**WORK TO COMPLETE**: Please give back, word for word, only the lines starting at the one containing "rev-vdW-DF2 run on ordered" and ending at the one containing "DFT-PBE run on Mo3Se2S4, two-dimensional" within the material below.

----------

Simulation summary

- PdCrSb2 (space group P-3m1): DFT (PBEsol) density of states within about 0.2 eV of the Fermi energy 0.657 states/eV per atom, average band velocity magnitude at EF 5.153 10⁵ m/s, spin polarisation near the Fermi level -8.16 %, highest spin moment of any atom 2.887 μ_B
- SnSi2CGe2 (1 0 0) (space group Imm2), d_slab = 7.7 Å: WC (remark: doubtful) density of states within about 0.2 eV of the Fermi energy 0.230 states/eV per atom
- InAlO3 (space group R3m), (11-20) surface, 6.6 Å film: HSEsol calculated VBM–CBM gap 3.00 eV
- NbMoS4 (space group C2/m): SevenNet-l3i5 (machine-learned potential) (remark: doubtful: it includes the strain energy of another functional's geometry) heat of formation -0.91 eV/atom
- Cu2O (space group Pn-3m), (111) surface, 4.9 Å film: PBE+U+D3(BJ) ionization energy 5.00 eV; vs lab value: ionisation energy 5.78 eV ((111) face, 90 K, 6 eV laser photoemission)
- Hg3O2Cl2 (0 0 1) (space group P21/c), d_slab = 9.6 Å: HSE06@PBE (remark: doubtful: the cells may differ in a second way, such as a distortion that only some of them made, so their differences needn't come from the stated change) calculated VBM–CBM gap 3.17 eV
- chalcopyrite MgSiAs2, neutral vacancy on the As sublattice, 32 atoms/cell: SCAN cell spin magnetic moment 1 μ_B, highest spin moment of any atom 0.112 μ_B
- CuBi (11-20) (space group P63/mmc), d_slab = 6.5 Å: PET-OMAD-S (machine-learned potential) surface energy per unit area 0.72 J/m^2
- B20 MnSi (0 0 1) (space group P213), d_slab = 4.5 Å: BLYP magnetization M 1.06 Bohr magnetons per atom
- In8AlGaP6As4 (space group P1): DFT (r2SCAN) (remark: doubtful: it includes the strain energy of another functional's geometry) mixing energy relative to In4GaP3As2 and In4AlP3As2 in the Cm structure 0.165 meV atom⁻¹
- Mo2S3Se (space group Cm): r²SCAN+D3(BJ) calculated minimum direct energy gap 1.605 eV
- Na3PaF8 (space group I4/mmm), Sr substitutional on Na (site 1 of 2), site fraction 1/6: DFT (PBEsol) ΔE_sub -1.94 eV
- Al2GaP2As (11-20) (space group P3m1), d_slab = 5.9 Å: optB88-vdW ionization energy 5.66 eV
- HfZr2N3 (space group I4/mmm), C substitutional on N (next to 4 Hf and 2 Zr), C doping level: 16.7%: DFT (r2SCAN) density of states within about 0.4 eV of the Fermi energy 0.278 states/eV per atom
- InGaAs2 (space group P3m1), (11-20) surface, 8.4 Å film: hybrid DFT (HSE06) ionization energy 5.50 eV
- ZrVS4 (space group Pc): MACE-MPA-0 (machine-learned potential) Hill-averaged shear modulus GH 29.05 GPa, E_Hill 78.14 GPa, frequency of the highest optical mode at Γ in the computed cell 324.5 cm-1, Poisson's ratio from the Hill-averaged bulk and shear moduli 0.345, polycrystalline longitudinal sound velocity 5.457 km/s, vt (polycrystal) 2.657 km/s
- NiCuAl (space group I4mm): DFT (PBEsol) elastic stiffness constant C44 117.8 GPa
- ThCo2Si2 (space group I4/mmm): DFT (r2SCAN) density of states within about 0.2 eV of the Fermi energy 0.578 states/eV per atom, spin polarisation near the Fermi level 21.72 %, highest spin moment of any atom 0.714 μ_B
- Ge2BiSb3Te8 (space group Pm): PET-MAD-S 1.6 (machine-learned potential) (remark: doubtful: it includes the strain energy of another functional's geometry) heat of formation -0.12 eV/atom
- rhombohedral In2O3 (0001), d_slab = 7.4 Å: CHGNet 0.3.0 (machine-learned potential) surface energy per unit area 0.75 J/m^2
- HfSiC2 (space group P3m1), As substituting for C (next to 1 Si), 1 in 16: PBE0 calculated gap between the highest occupied and lowest unoccupied levels 1.069 eV, cell spin magnetic moment 1 μ_B, highest spin moment of any atom 0.142 μ_B
- TlInZr2O6 (space group Amm2): PBE0@PBE calculated VBM–CBM gap 4.70 eV
- ScAlN2 (space group R-3m): DFT (PBEsol) calculated VBM–CBM gap 0.69 eV
- NaBiTi2O6 (space group R3), Sb substitutional on Ti (3-fold site), site fraction 1/8: DFT (PBEsol) cell spin magnetic moment 0.926 μ_B, highest spin moment of any atom 0.089 μ_B
- InP: PBEsol+D3 bulk elastic modulus 70 GPa; vs lab value: bulk modulus 71.1 GPa (zincblende, ultrasonic)
- AgFeO2 (space group R-3m), Mn substituting for Fe, 25% Mn: revTPSS density of states within about 0.4 eV of the Fermi energy 0.480 states/eV per atom, spin polarisation near the Fermi level -79.79 %, cell spin magnetic moment 5.132 μ_B, highest spin moment of any atom 2.591 μ_B
- InAlBi2 (0 1 0) (space group Amm2), d_slab = 9.1 Å: DFT (PBEsol) density of states within about 0.2 eV of the Fermi energy 0.630 states/eV per atom
- MnFeCo (space group P3m1): SevenNet-0 (machine-learned potential) Hill-averaged shear modulus GH 76.49 GPa, E_Hill 213.1 GPa, elastic stiffness constant C11 611.5 GPa, elastic stiffness constant C12 372.5 GPa, elastic stiffness constant C13 193.7 GPa, elastic stiffness constant C33 396.8 GPa
- Ga2AlAs3 (0 1 0) (space group Imm2), d_slab = 12.1 Å: PBE+D3(BJ) ionization energy 5.05 eV
- LuTlPI (space group R3m): HSE06@PBE calculated minimum direct energy gap 3.112 eV
- Zr2As3Se (space group P4mm), neutral vacancy on the As sublattice (5-fold site), vs. pure elements, 24 atoms/cell: SevenNet-l3i5 (machine-learned potential) formation enthalpy 2.01 eV
- α-SnO (space group P4/nmm), neutral interstitial Li atom, -0.75% biaxial (001) strain, 32-atom supercell, O-rich conditions: DFT (r2SCAN) (remark: doubtful: it includes the strain energy of another functional's geometry) formation enthalpy 0.47 eV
First-principles data

revPBE+D3(BJ) run on NaZnAs (P4/nmm), neutral O interstitial, 24-atom cell, from the pure elements (remark: doubtful: it includes the strain energy of another functional's geometry) finished: defect formation enthalpy ΔHf = -1.33 eV
PET-OMAD-S (machine-learned potential) run on CuPt-ordered Ga0.5Al0.5As finished: ΔEf = -0.37 eV per atom
PET-OMAD-S (machine-learned potential) run on potarite (HgPd) (No. 123) finished: ΔEf = -0.27 eV per atom; vs measured: formation enthalpy -11.3 kcal/mol
rev-vdW-DF2 run on ordered W0.5Mo0.5Te2 (No. 12) finished: unit-cell parameter a = 28.93 Å, b = 3.540 Å, c-axis lattice parameter = 6.132 Å, calculated density = 8.552 g/cm3, avg. NN distance rNN = 2.731 Å, interaxial angle β in the conventional cell = 102.2 degrees
DFT (LDA) run on MoTe2, Re substituting for Mo in a sheet, 25% Re finished: thickness excluding van der Waals radii = 3.892 Å, ⟨d⟩ from the doped site to its 6 NNs = 2.650 Å, ΔA_atom/A_atom = -0.989 %
DFT-PBE run on cubic BAs (F-43m), neutral B vacancy, 54-atom cell, As-rich finished: defect formation enthalpy ΔHf = 1.97 eV
DFT-PBEsol run on ordered Si2.5Ge0.5N4 (No. 9), Ce atom occupying a Si lattice site (site 2 of 5), substitution level 1/10 finished: calculated largest gap near EF = 1.529 eV, calculated energy of the lowest unoccupied state relative to the highest occupied state = 1.529 eV
DFT-PBE run on Mo3Se2S4, two-dimensional structure finished: ionization energy = 5.67 eV
DFT-PBE run on Cu3AgO2, (0001)-oriented film, around 12 Å in thickness, indices relative to the ordered structure's axes, outermost O exchanged for Se finished: avg. NN distance rNN = 1.973 Å, nearest-neighbor distance between a substituted site and the rest of the film = 2.270 Å
rev-vdW-DF2 run on GeSb2Te4 (R3m), I substituting for Te (next to 3 Ge and 3 Sb), 25% I finished: unit-cell parameter a = 4.469 Å, c-axis lattice parameter = 39.50 Å, ⟨d⟩ from the doped site to its 6 NNs = 3.335 Å, volume change per atom = 4.339 %
HSE06@PBE run on ordered Ga0.5Al0.5As0.5Sb0.5 (No. 8), (010) surface, slab thickness = 8.4 Å finished: ionization energy = 5.22 eV
DFT-HSE06 run on Re2HfS3Se3, two-dimensional structure finished: calculated electronic band gap = 0.87 eV
DFT-r2SCAN run on V3TiO8 (No. 71), (001) surface, slab thickness = 9.8 Å finished: magnetic moment = 0.25 μB/atom
DFT-PBEsol run on FeCo (No. 67) finished: unit-cell parameter a = 2.781 Å, b = 3.954 Å, c-axis lattice parameter = 7.896 Å, calculated density = 8.781 g/cm3, avg. NN distance rNN = 2.406 Å, shortest interatomic contact = 2.406 Å; vs measured: FeCo (wairauite, Pm-3m): density 8.23 g/cm³ (calculated from X-ray cell)
DFT-HSE06 run on C, substitutional B dopant in a sheet, in-plane strain εxx = εyy = +2%, 12.5% B (remark: doubtful) finished: calculated largest gap near EF = 0.669 eV, net magnetic moment of the simulation cell (spin only) = 0.125 μ_B, largest local spin magnetic moment μ_spin = 0.031 μ_B
PET-OMAD-S (machine-learned potential) run on Mo2TaZrSi8 (No. 21) finished: shear modulus (VRH average) = 111.0 GPa, VRH Young's modulus = 273.6 GPa, highest zone-center phonon frequency of the computed cell = 426.6 cm^-1
DFT (LDA) run on ordered BaZr0.5Ti0.5O3 (No. 225) finished: θD^el = 587.6 K
DFT (LDA) run on BiSb5Te9 (No. 1), neutral Sb vacancy (site 5 of 5), supercell size: 30 atoms, reference: pure elements (remark: doubtful: it includes the strain energy of another functional's geometry) finished: defect formation enthalpy ΔHf = 2.03 eV
PBE+D3(BJ) run on In2BPSb2 (No. 156), (11-20) surface, slab thickness = 8.4 Å finished: ionization energy = 4.53 eV
DFT-r2SCAN run on MnB2VO6 (R-3), Sb substituting for V, 1 in 4 (remark: doubtful) finished: mean density of states in a window of roughly ±0.4 eV centred on EF = 0.184 states/eV per atom, spin polarization near the Fermi level = 100 %
DFT-HSE06 run on ordered Zr0.5Ti0.5PCl (No. 6), two-dimensional structure, 2 ML (remark: doubtful) finished: ionization energy = 6.93 eV
DFT-HSE06 run on ordered AlSb0.5P0.5 (No. 160), (11-20) surface, slab thickness = 4.1 Å finished: CBM depth below vacuum = 3.47 eV
DFT-PBE run on AgRhBaAs2 (No. 119) finished: mean density of states in a window of roughly ±0.2 eV centred on EF = 0.742 states/eV per atom
DFT-PBE run on Li4Cd2SiGeO8 (Pm), neutral Cd vacancy (site 1 of 2), 32-atom cell finished: calculated largest gap near EF = 2.718 eV, calculated energy of the lowest unoccupied state relative to the highest occupied state = 0.000 eV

----------

**TASK RESPONSE**:
rev-vdW-DF2 run on ordered W0.5Mo0.5Te2 (No. 12) finished: unit-cell parameter a = 28.93 Å, b = 3.540 Å, c-axis lattice parameter = 6.132 Å, calculated density = 8.552 g/cm3, avg. NN distance rNN = 2.731 Å, interaxial angle β in the conventional cell = 102.2 degrees
DFT (LDA) run on MoTe2, Re substituting for Mo in a sheet, 25% Re finished: thickness excluding van der Waals radii = 3.892 Å, ⟨d⟩ from the doped site to its 6 NNs = 2.650 Å, ΔA_atom/A_atom = -0.989 %
DFT-PBE run on cubic BAs (F-43m), neutral B vacancy, 54-atom cell, As-rich finished: defect formation enthalpy ΔHf = 1.97 eV
DFT-PBEsol run on ordered Si2.5Ge0.5N4 (No. 9), Ce atom occupying a Si lattice site (site 2 of 5), substitution level 1/10 finished: calculated largest gap near EF = 1.529 eV, calculated energy of the lowest unoccupied state relative to the highest occupied state = 1.529 eV
DFT-PBE run on Mo3Se2S4, two-dimensional structure finished: ionization energy = 5.67 eV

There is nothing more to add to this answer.